Oil reserves the largest in the world
Alejandro Velasco, associate professor of history at New York University who previously taught at Hampshire College in Amherst, agreed narcoterrorism has little to do with the operation.
“Not in the way the Trump administration has suggested,” he said. “If it was, we should see a tremendous drop in fentanyl use. There is no documented proof Venezuela is a distributor or manufacturer of the drugs.”
He does believe the four-month buildup in the Caribbean was not getting the results and attention Trump wanted, so it boxed him in and forced him into the massive operation.
But Velasco, who has written several books about the country and has relatives living in Venezuela, does believe part of the capture of Maduro is about getting more control of the country’s oil.
“The primary one at least for Trump, just President Trump, is securing access to oil reserves which are the vastest in the world,” he said. “Others in his administration are after different things, but they are not calling the shots.”
Valesco predicted Secretary of State Marco Rubio wants to see a similar action and regime change in Cuba while other cabinet members want to simply to flex America’s military muscle. Stephen Miller, homeland security advisor, wants to return more Venezuelan immigrants who say they are in danger in their own home.
While Trump has said the United States will “run” the country, a statement Rubio seemingly walked back on Sunday, Valesco and Feffer said they do not see huge changes in the regime so far.

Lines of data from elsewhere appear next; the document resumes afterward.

Computed values

compound & system & functional & remark & bond dissociation energy (BDE) at 0 K [eV] \\
\hline
gas-phase dissociation Hthd → (CH3)2CC(OH)CHC(O)C(CH3)3 + CH3 & parent molecule: 2,2,6,6-tetramethyl-3,5-heptanedione (enol) & B2GP-PLYP-D3(BJ)//ωB97X-D3(BJ) & not checked against measurements & 3.10 \\
reaction W(OH)(g) → W(g) + OH(g) & - & CCSD(T)//ωB97X-D3(BJ) & not checked against measurements; includes a large, rough spin-orbit shift; a ground state's spin is unsure & 4.48 \\
removal of one hydrogen atom from an isolated Si$_{2}$H$_{5}$Cl molecule to leave SiH$_{2}$ClSiH$_{2}$ & parent molecule: chlorodisilane & ωB97M-V//ωB97X-D3(BJ) & not checked against measurements & 3.78 \\
the gas-phase dissociation Si(O)HBr → Si(O)H + Br & - & ωB97M-V//ωB97X-D3(BJ) & not checked against measurements & 3.69 \\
DFT-PBEsol gives Ni2Cu3Al5 in Cm a volume of 13.1 Å³/atom. Measurements on undoped B6As (R-3m) find a band gap of 3.47 eV (0 K, photoluminescence at 8-294 K). HSEsol predicts that a Te substitutional on As in icosahedral boron arsenide (B6As) (1 in 4) has a calculated widest gap near the Fermi level of 2.600 eV and a calculated gap between filled and empty levels of 0.000 eV. DFT-PBEsol gives Ni3Pt in Cmmm a density of states within about 0.4 eV of the Fermi level of 1.475 states/eV per atom, a spin polarisation near the Fermi level of -55.56 % and a largest spin moment on one atom of 0.799 μB. PBE+D3(BJ) predicts that an atomically thin sheet of NbTaPdSe6 in Cm (1 layer) has a work function of 5.17 eV. DFT (LDA) gives an atomically thin sheet of 3R-MoSe2 (1 layer) a hole mass (harmonic mean over directions) of 0.629 m_e. DFT-PBEsol predicts that the (010) surface of TaNbSb2 in Imm2 (11.1 Å film) has a mean distance to the nearest neighbour of 2.750 Å, a distance between the film's outermost nuclei of 9.693 Å and a shortest distance between two atoms of 2.617 Å. PBE+D3 predicts that the (11-20) face of AlInNSb in P3m1 (7.8 Å film) (remark: doubtful: it includes the strain energy of another functional's geometry) has a surface energy of 0.31 J/m2. PET-MAD-S 1.6 (machine-learned potential) predicts that InB2N3 in Cm has a volume of 10.7 Å³/atom. DFT (LDA) gives the (11-20) face of ordered Ga0.5Al0.5N in P3m1 (7.9 Å film) an electron affinity of 3.97 eV. DFT-PBE gives a thin (100)-oriented layer of ScLaTe (about 9 Å thick (on the ordered crystal's own axes)) a lattice constant a of 4.434 Å, a lattice constant b of 8.584 Å, a mean distance to the nearest neighbour of 3.131 Å and a height between the outermost atoms of 6.812 Å. DFT-PBE predicts that the (110) face of NbP in I41md (5.9 Å film) has a surface energy of 2.16 J/m2. DFT-PBEsol predicts that a neutral Cr-site vacancy in Cr2FeS4 in Fd-3m (28-atom cell) has a mean outward shift of the defect site's first shell of neighbours of 0.107 Å and a largest shift of a host atom of 0.157 Å. DFT-PBE predicts that a Te substitutional on As in ordered Cd0.5Zn0.5As2 in F222 (1 in 16) (remark: doubtful) has a substitution energy of 0.40 eV. DFT-PBE predicts that Ti3CN2 in P-3m1 (remark: without LO-TO splitting) has a highest zone-center phonon frequency of 642 cm-1. MACE-MPA-0 (machine-learned potential) predicts that a neutral Te-site vacancy in SnTe2 in I41/amd (24-atom cell, Te-rich) has a formation energy of 0.24 eV. PET-OMat-S (machine-learned potential) gives hexagonal antiperovskite Ba3NaN a volume of 43.7 Å³/atom. rev-vdW-DF2 predicts that a sheet of MoSeTe in P-3m1 (3 layers) (remark: doubtful) has an electron affinity of 3.90 eV. DFT-PBE gives the (100) face of TiCs2BrICl4 in I4mm (14.8 Å film) (remark: doubtful: it includes the strain energy of another functional's geometry) a surface energy of 0.03 J/m2. DFT-PBE predicts that the (11-20) face of Mg3HgS3Se in P3m1 (8.3 Å film) has a surface energy of 0.39 J/m2. DFT-PBE gives a Se substitutional on Br in LiBr in I4/mmm (under +2% of biaxial strain in the (001) plane, 1 in 16) a substitution energy of 2.74 eV. bond-order (force field) gives the (110) face of zinc blende CdSe (6.5 Å film) a surface energy of 0.75 J/m2. PBE+D3(BJ) gives MoPBr in P63mc a bulk modulus of 64 GPa. DFT-PBE gives the (001) surface of Co2GeSi in P21 (4.5 Å film) a work function of 4.52 eV. When bulk PbSe0.5Te0.5 (alloy, Fm-3m) is measured, the band gap is 0.3 eV (300 K, optical gap). HSE03 predicts that the (11-20) surface of Pb2SeTe in R-3m (8.8 Å film) has a calculated smallest direct gap of 1.244 eV.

Computed values

| crystal | case | method | remark | result |
|---|---|---|---|---|
| parallel-plate capacitor of wurtzite-type Al₀.₆₇Sc₀.₃₃N(0001) with both Pt(111) plates grounded | 8 cation planes thick, ordered alloy with zigzag chains of the rarer cation, fcc Pt strained to fit the film, abrupt single-domain model, with 1/3 H added for each outermost cation at its top interface | LDA on r2SCAN+rVV10 geometries | not checked against measurements | difference between the polarities in the two interfaces' mean electron barrier (polarized up minus down) -0.09 eV; energy difference between the polarities (polarized up minus down) 0.14 J/m² |
| a shorted capacitor of polar (Pca21) Hf0.5Zr0.5O2 (001) between Ti-ended TiN(111) electrodes | 8 cation planes thick, ordered alloy, rock-salt TiN strained to fit the film, abrupt single-domain model, polarization counted from cubic fluorite, with 1 O added for each outermost cation at its top interface | PBEsol on r2SCAN+rVV10 geometries | not checked against measurements; a band edge is near the Fermi level in r2SCAN+rVV10, so carriers may spill into the film | difference between the polarities in the two interfaces' mean electron barrier (polarized up minus down) -0.33 eV |
| short-circuited Pt(001)/PbTiO₃(001)/Pt(001) capacitor with a tetragonal P4mm film | 17 cation planes thick, ending in PbO, fcc Pt strained to fit the film, abrupt single-domain model, with Sr in place of all the outermost cations at its top interface | RPBE on r2SCAN+rVV10 geometries | not checked against measurements; carriers spilled into the film in r2SCAN+rVV10, so barriers and fields reflect a pinned band edge, not the interface | difference between the polarities in the two interfaces' mean electron barrier (polarized up minus down) -0.72 eV |
| ferroelectric Pca2_1 Hf₀.₅Zr₀.₅O₂(001) film sandwiched between Mo(110) electrodes under short-circuit conditions | 8 cation planes thick, ordered alloy, bcc Mo strained to fit the film, abrupt single-domain model, polarization counted from cubic fluorite, with Al in place of all the outermost cations and 1/2 O removed for each outermost cation at its top interface | TASK on r2SCAN+rVV10 geometries | not checked against measurements | difference between the polarities in the two interfaces' mean electron barrier (polarized up minus down) -0.92 eV |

Hours after Maduro was captured, Vice President Delcy Rodriguez was sworn in as interim president and the rest of the leadership remains in place.
Feffer said his guess is the issue will drop out of the news cycle, the government will simply remain in place, and the successors will negotiate some type of economic deal that will satisfy Trump.
Unlike the invasion in Iraq that resulted in a prolonged war, no infrastructure was destroyed and the opposition, for now, is not fighting to get into power, he said.
“They get rid of Maduro and leave everything in place. That has been a tremendous surprise,” Valesco said.
Valesco said he sees one of two scenarios. The “rosy one” would leave the existing leaders in place and a slight improvement for the people of Venezuela. The second will end up with a splintering with the military or a civilian side forcing a coup.
“Under the rosy scenario, the current authorities are able to consolidate control and are able to straddle a fine line of maintaining a public stance of defiance, but in terms of policy, opening the oil fields to U.S. companies and reversing nationalization of oil,” he said.
Valesco said he has been able to talk to family members in Venezuela and said they are keeping a low profile and preparing for the worst.
“Over the past they have had to learn how to hunker down in moments of crisis,” he said. “It is so much of a guessing game and that feeds anxiety.”
The current leaders have held press conferences and residents have access to media, but there are still major questions.
For now, most are stocking up on food, gas and other supplies and staying inside and waiting to figure out their situation, he said.